The three volumes also contain important recommendations for policy and data collection relating to several key areas, such as enhancing women’s access to land and immovable property, improving women farmers’ access to inputs and markets, collecting gender-disaggregated national statistics on land, improving definitions and accuracy of statistics on women and work, ensuring women’s inclusion in governance of environmental institutions, and so on.
Agarwal makes a strong pitch for improving the collection of national statistics to enable a better assessment of human development. At a broad level, she calls for collecting information on a range of social and cultural indicators that affect women’s lives. She also makes a number of suggestions for eliminating gender biases in data collection, especially when it comes to measuring women’s work. To begin with, definitions need to be standardised so that surveys are able to better capture who is employed or unemployed. Similarly, it is necessary to distinguish between domestic work and non-domestic (or economically productive) work, especially since cultural perceptions affect such classification of women’s work. Agarwal also calls for enlisting female enumerators and seeking female respondents in order to reduce respondent and enumerator biases introduced by cultural perceptions.

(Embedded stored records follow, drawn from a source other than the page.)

First-principles data

Formula; System; Theory; qB(reacting Ru, TS) from Bader charge analysis [e]; qB(reacting C, TS) from Bader charge analysis [e]; qB(reacting H, TS) from Bader charge analysis [e]
bare Ru(0001) surface; "reaction HfCp(NMe2)3 → C11H22HfN3* + H* (by C-H scission; HfCp(NMe2)3 = (cyclopentadienyl)tris(dimethylamido)hafnium) at a full inhibitor layer of 1,2,4-triazole (bound by triazole → C2H3N3*; 3.8 per nm²), less one molecule per cell,, 1.57 nm² cell"; r2SCAN+rVV10; 0.09; 0.25; -0.09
CrTiCN (space group P4/mmm, no. 123) by PET-OMat-S (machine-learned potential) (remark: not the ground state) → incompressibility 207 GPa
wurtzite GaP (space group P63mc, no. 186), +1.5% uniaxial strain along [1-100] by HSE06@PBE → calculated min. direct gap 1.983 eV [experiment: GaP (P63mc): band gap 2.19 eV (nanostructure, film, 10 K, photoluminescence excitation)]
Sn2ZrSiO6 (space group Amm2, no. 38), on the lattice of Ge2ZrSiO6 by r2SCAN+rVV10 → calculated min. direct gap 2.255 eV
AuBiTe2 (space group P3m1, no. 156) by PET-OMat-S (machine-learned potential) → formation energy -0.01 eV atom⁻¹
Mg6S4TeSe (space group P3, no. 143), -3.6% biaxial strain in the (0001) plane, other dimensions held by mBJ → calculated bandgap 4.20 eV
Ba3TaPb2O9 (space group P4/mmm, no. 123) by SevenNet-l3i5 (machine-learned potential) → formation energy -2.17 eV atom⁻¹
Ba2AlVO6 (space group Pmm2, no. 25) by r²SCAN (remark: doubtful: it includes the strain energy of another functional's geometry) → formation energy -2.99 eV atom⁻¹
Ru2GeSi (space group P21), +4.5% uniaxial strain along [100], other dimensions held by GGA-PBEsol → average nearest-neighbour interatomic distance 2.424 Å, shortest center-to-vertex distance in the Ge coordination polyhedron 2.450 Å, first-shell Ge bond distance (max.) 3.054 Å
formula; case; theory; remark; Bader charge of Hf (ground state) [e]; Bader charge of Hf (with the core hole, counting its charge) [e]
fluorinated (-111) face of monoclinic-phase HfO2 carrying 18.3 fluorine atoms per square nanometer; "surface Hf atom (bonded to 4 F and O, and to C of the adsorbate; 0.2 Å below the adsorbate-free surface's top heavy atom) beside reacted InMe3 (split into C2H6In (on F) and CH3 (on Hf)), 0.76 nm⁻² coverage"; r2SCAN on r2SCAN+rVV10 geometries; "the surface is metastable, as it has a lower form; other products may be lower"; 2.62; 2.75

compound	symmetry	method	result
Au3GeP7	#11	DFT-r2SCAN	avg. Bader charge (Au) -0.16 e; avg. Bader charge (Ge) 0.67 e; avg. Bader charge (P) -0.03 e
Au2SnBi	#160	r²SCAN+rVV10	avg. Bader charge (Au) -0.67 e; avg. Bader charge (Sn) 0.76 e; avg. Bader charge (Bi) 0.58 e
Ba2Cu2AmNbO8	P4/mmm	r²SCAN+U	avg. Bader charge (Ba) 1.59 e; avg. Bader charge (Cu) 1.06 e; avg. Bader charge (Am) 2.11 e; avg. Bader charge (Nb) 2.86 e; avg. Bader charge (O) -1.29 e
BaSr3Ga	#221	DFT-r2SCAN	avg. Bader charge (Ba) 0.23 e; avg. Bader charge (Sr) 1.05 e; avg. Bader charge (Ga) -3.38 e
YNiRu2C	#123	DFT-r2SCAN	avg. Bader charge (Y) 1.63 e; avg. Bader charge (Ni) 0.02 e; avg. Bader charge (Ru) -0.28 e; avg. Bader charge (C) -1.09 e
BaCa2Ga	#63	DFT-r2SCAN	avg. Bader charge (Ba) 0.94 e; avg. Bader charge (Ca) 0.94 e; avg. Bader charge (Ga) -2.83 e
MgGaF6	#225	DFT-r2SCAN	avg. Bader charge (Mg) 1.81 e; avg. Bader charge (Ga) 2.25 e; avg. Bader charge (F) -0.68 e
Sc2Sb	#129	DFT-r2SCAN	avg. Bader charge (Sc) 1.07 e; avg. Bader charge (Sb) -2.14 e
CaWF5	#15	r²SCAN+U	avg. Bader charge (Ca) 1.71 e; avg. Bader charge (W) 2.24 e; avg. Bader charge (F) -0.79 e
Rb3Y2ScS6	#12	r²SCAN+rVV10	avg. Bader charge (Rb) 0.79 e; avg. Bader charge (Y) 2.03 e; avg. Bader charge (Sc) 1.91 e; avg. Bader charge (S) -1.39 e
Sr3Ca12Al	#123	DFT-r2SCAN	avg. Bader charge (Sr) 0.86 e; avg. Bader charge (Ca) 0.04 e; avg. Bader charge (Al) -3.09 e
CaZnOS	Cmc21	DFT-r2SCAN	avg. Bader charge (Ca) 1.55 e; avg. Bader charge (Zn) 1.11 e; avg. Bader charge (O) -1.37 e; avg. Bader charge (S) -1.30 e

Calculated properties

Compound; Space group; Method; Result
Rb3Ag2CaF9; P-3m1, no. 164; DFT-r2SCAN; E(VB) − E(VB−1) in the spin channel of the valence-band maximum 0.14 eV
AgIn2AsSe2; I-4m2, no. 119; r2SCAN+rVV10; B0 55 GPa
RbTl2TaBr8; P2/m; r2SCAN+rVV10; "electron DOS effective mass 3.0 mₑ; effective conduction band density of states (300 K) 1.3e+20 cm^-3; energy of the next conduction band above the lowest one 0.07 eV; effective hole mass 1.1 mₑ; hole density-of-states effective mass 2.7 mₑ; effective DOS Nv (T = 300 K) 1.1e+20 cm^-3"
LaZnPO; P4/nmm, no. 129; DFT-r2SCAN; "modulus of elasticity in shear 44.6 GPa; Young's modulus 113 GPa; Poisson ratio 0.27; ρ_calc 5.75 g/cm³; bulk modulus 78.3 GPa; AU 0.43"
Fe2Ni9Sn; P4/mmm; DFT-r2SCAN; electronic density of states at the Fermi level N(EF) 0.54 per eV per atom
SrCa4Mg5; P4/mmm, no. 123; DFT-r2SCAN; calculated band-gap energy 0.00 eV
K3Bi2NpS6; C2/m, no. 12; r2SCAN+rVV10; E_f -1.29 eV atom⁻¹
Zr5Zn4Al; P4/mmm, no. 123; DFT-r2SCAN; "mean net atomic charge of Zr from Bader analysis 1.03 e; mean net atomic charge of Zn from Bader analysis -1.07 e; mean net atomic charge of Al from Bader analysis -0.90 e"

Agarwal argues for group approaches to livelihoods and for strengthening institutions of governance that manage natural resources. Given that most poor households have very little land, she calls upon the State to think of group rights and bestow group rights of ownership and control over land. She advocates forming collectives of the poor, and argues that group farming can be more effective than individual farming in tapping economies of scale and enhancing small farmers’ (especially women farmers’) access to inputs and markets.
In the Afterword to Volume 3, Agarwal reflects on the extent to which feminist economics has effectively challenged mainstream economics. She asks, further, if the achievements of feminist economics should at all be judged by using mainstream economics as the benchmark. She argues that challenging mainstream economics should be only one of several criteria. As a matter of fact, feminist economics should develop its own criteria for judging its effectiveness by asking at least two questions: Is feminist economics fulfilling its intellectual responsibility in terms of understanding gender inequality in all its forms? Is feminist economics fulfilling its ethical responsibility in terms of ensuring that research findings are being used effectively to improve women’s lives? In other words, the responsibility of the feminist researcher should not end with analysis. Initiating public action for improving women’s lives should be an explicit goal.